An idea about establishing different regional organisations within the Visegrad Group has also occurred, in order to further strengthen and stabilise the integration, since the V4 countries define the economic and fiscal policies of the Central-European region. The lecturers have also talked about the importance of being open-minded towards the different new ideas, and the positive attitude connected with the respect of pluralism is also a necessary requirement to harmonise the individual interests, whether we examine the Visegrad group or the EU.
The next question was about the short-term future of the region, and about the possible reforms of the cooperation, like changing the structure and the institutional system of the organisation. The experts talked about local and EU-related problems too and mentioned some alternatives to solve them. The majority of the lecturers had a quite similar opinion because they said that currently, it is not necessary to introduce more complex and serious reforms. The recent structure of the organisation is very flexible for all the member states of the Visegrad Cooperation.
The lecturers did not forget to speak about the non-European foreign relations of the V4, but they had an opinion that the members are responsible for their own region in the first place. The Polish delegate talked about the question of common values too, and he said that faith, mutual confidence, and the sense to make compromises are very important principles, but according to his experience, it is a huge problem that these values occur only in slogans rather than in practice. All of the experts had a consensus that some parts of the individual goals and interests must be sacrificed in order to realise the common priorities.

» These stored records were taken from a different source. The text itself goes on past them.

Relaxed crystal structures

KBeP (P4/nmm), relaxed in HSE06:
{"group": "P4/nmm", "origin": 2, "cell": {"a": 3.884, "c": 7.936}, "sites": [["K", "2c", 0.25, 0.25, 0.3322], ["Be", "2a", 0.75, 0.25, 0], ["P", "2c", 0.25, 0.25, 0.8485]]}
Relaxed crystal structures

AlTi2O5 (Cmcm), relaxed in r2SCAN+rVV10:
{"group": "Cmcm", "cell": {"a": 3.707, "b": 9.697, "c": 9.582}, "sites": [["Al", "4c", 0, 0.1917, 0.25], ["Ti", "8f", 0, 0.1318, 0.5697], ["O", "4c", 0, 0.7409, 0.25], ["O", "8f", 0, 0.0544, 0.1182], ["O", "8f", 0, 0.313, 0.0851]]}

Ba5In2O2 (Amm2), no spin, relaxed in r2SCAN+rVV10:
{"group": "Amm2", "cell": {"a": 4.146, "b": 5.27, "c": 26.805}, "sites": [["Ba", "2a", 0, 0, 0], ["Ba", "2b", 0.5, 0, 0.5666], ["Ba", "2b", 0.5, 0, 0.4181], ["Ba", "2a", 0, 0, 0.1473], ["Ba", "2a", 0, 0, 0.8074], ["In", "2b", 0.5, 0, 0.6991], ["In", "2b", 0.5, 0, 0.2636], ["O", "2b", 0.5, 0, 0.0615], ["O", "2a", 0, 0, 0.4769]]}

TiO2 (P42/mnm), no spin, relaxed in r2SCAN+rVV10:
{"group": "P4_2/mnm", "cell": {"a": 4.584, "c": 2.95}, "sites": [["Ti", "2a", 0, 0, 0], ["O", "4f", 0.3044, 0.3044, 0]]}

Relaxed structures: Zn2SeTe

One point defect at a time was put into Zn2SeTe: Te-on-Se antisite; Te vacancy; Se-on-Te antisite. The perfect cell has 32 atoms. Its lattice was held, and the atoms relaxed.

A neutral Te-on-Se antisite in Zn2SeTe (P-4m2), 32-atom cell, relaxed in PBEsol (VASP):
{"group": "I-42m", "cell": {"a": 11.731, "c": 11.68}, "sites": [["Se", "2b", 0, 0, 0.5], ["Se", "4c", 0, 0.5, 0], ["Se", "8i", 0.2476, 0.2476, 0.4997], ["Te", "2a", 0, 0, 0], ["Te", "16j", 0.0003, 0.2518, 0.7483], ["Zn", "8i", 0.1237, 0.1237, 0.6162], ["Zn", "8i", 0.1321, 0.1321, 0.1218], ["Zn", "16j", 0.1242, 0.3752, 0.8851]]}

Relaxed structures: HfFe2InSb

In HfFe2InSb, every In atom was replaced by Al or Sn. Each began in the structure of HfFe2InSb, and the atoms and the lattice relaxed within its symmetry.

HfFe2AlSb (P4mm), held on the lattice of HfFe2InSb, spin-polarized, relaxed in PBE (VASP):
{"group": "P4mm", "cell": {"a": 3.748, "c": 13.49}, "sites": [["Al", "1a", 0, 0, 0.3866], ["Al", "1b", 0.5, 0.5, 0.8867], ["Fe", "2c", 0, 0.5, 0.2607], ["Fe", "2c", 0, 0.5, 0.7608], ["Hf", "1a", 0, 0, 0.9901], ["Hf", "1b", 0.5, 0.5, 0.49], ["Sb", "1a", 0, 0, 0.6018], ["Sb", "1b", 0.5, 0.5, 0.1017]]}

Relaxed structures: Al4S3Se3

In Al4S3Se3, every Al atom was replaced by Ga or Sb. Each began in the structure of Al4S3Se3, and the atoms and the lattice relaxed within its symmetry.

Ga4S3Se3 (P2/m), held on the lattice of Al4S3Se3, relaxed in PBE+D3(BJ) (GPAW):
{"group": "P2/m", "cell": {"a": 6.163, "b": 3.56, "c": 9.016, "beta": 90.67}, "sites": [["Ga", "2m", 0.3408, 0, 0.1872], ["Ga", "2n", 0.1693, 0.5, 0.803], ["S", "1e", 0.5, 0.5, 0], ["S", "2m", 0.3334, 0, 0.6773], ["Se", "1a", 0, 0, 0], ["Se", "2n", 0.1748, 0.5, 0.3386]]}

The final questions were about the possible changes of the security sector, the idea of creating a European Defence Community, and about what kind of scenarios could appear in connection with the recent problems of the EU. The dilemma of a multispeed Europe was mentioned through some examples like Schengen or the Eurozone, which behave as little integrations inside the Union. The general opinion about the EU was that it is a story of success, and it has an obvious role by holding the peace and stability in Europe. Of course, problems can sometimes occur, that is why it needs some changes, for example in the bureaucratic system. Other relevant and actual questions were discussed as well, like the possibility of a common European Army, the refugee crisis, the war in Eastern-Ukraine, the terrorism, the sanctions towards the Russian Federation and the relations of Eastern-Central-Europe to the West and to the East.
In the end of the discussion, the lecturers answered a few questions from the audience, which were connected to the diplomatic and economic relations of the Visegrad Group, and to the possible frictions and conflicts inside the organisation.
Taking everything into consideration, it is very important to have a general view of the challenges which the V4 must cope with in the future.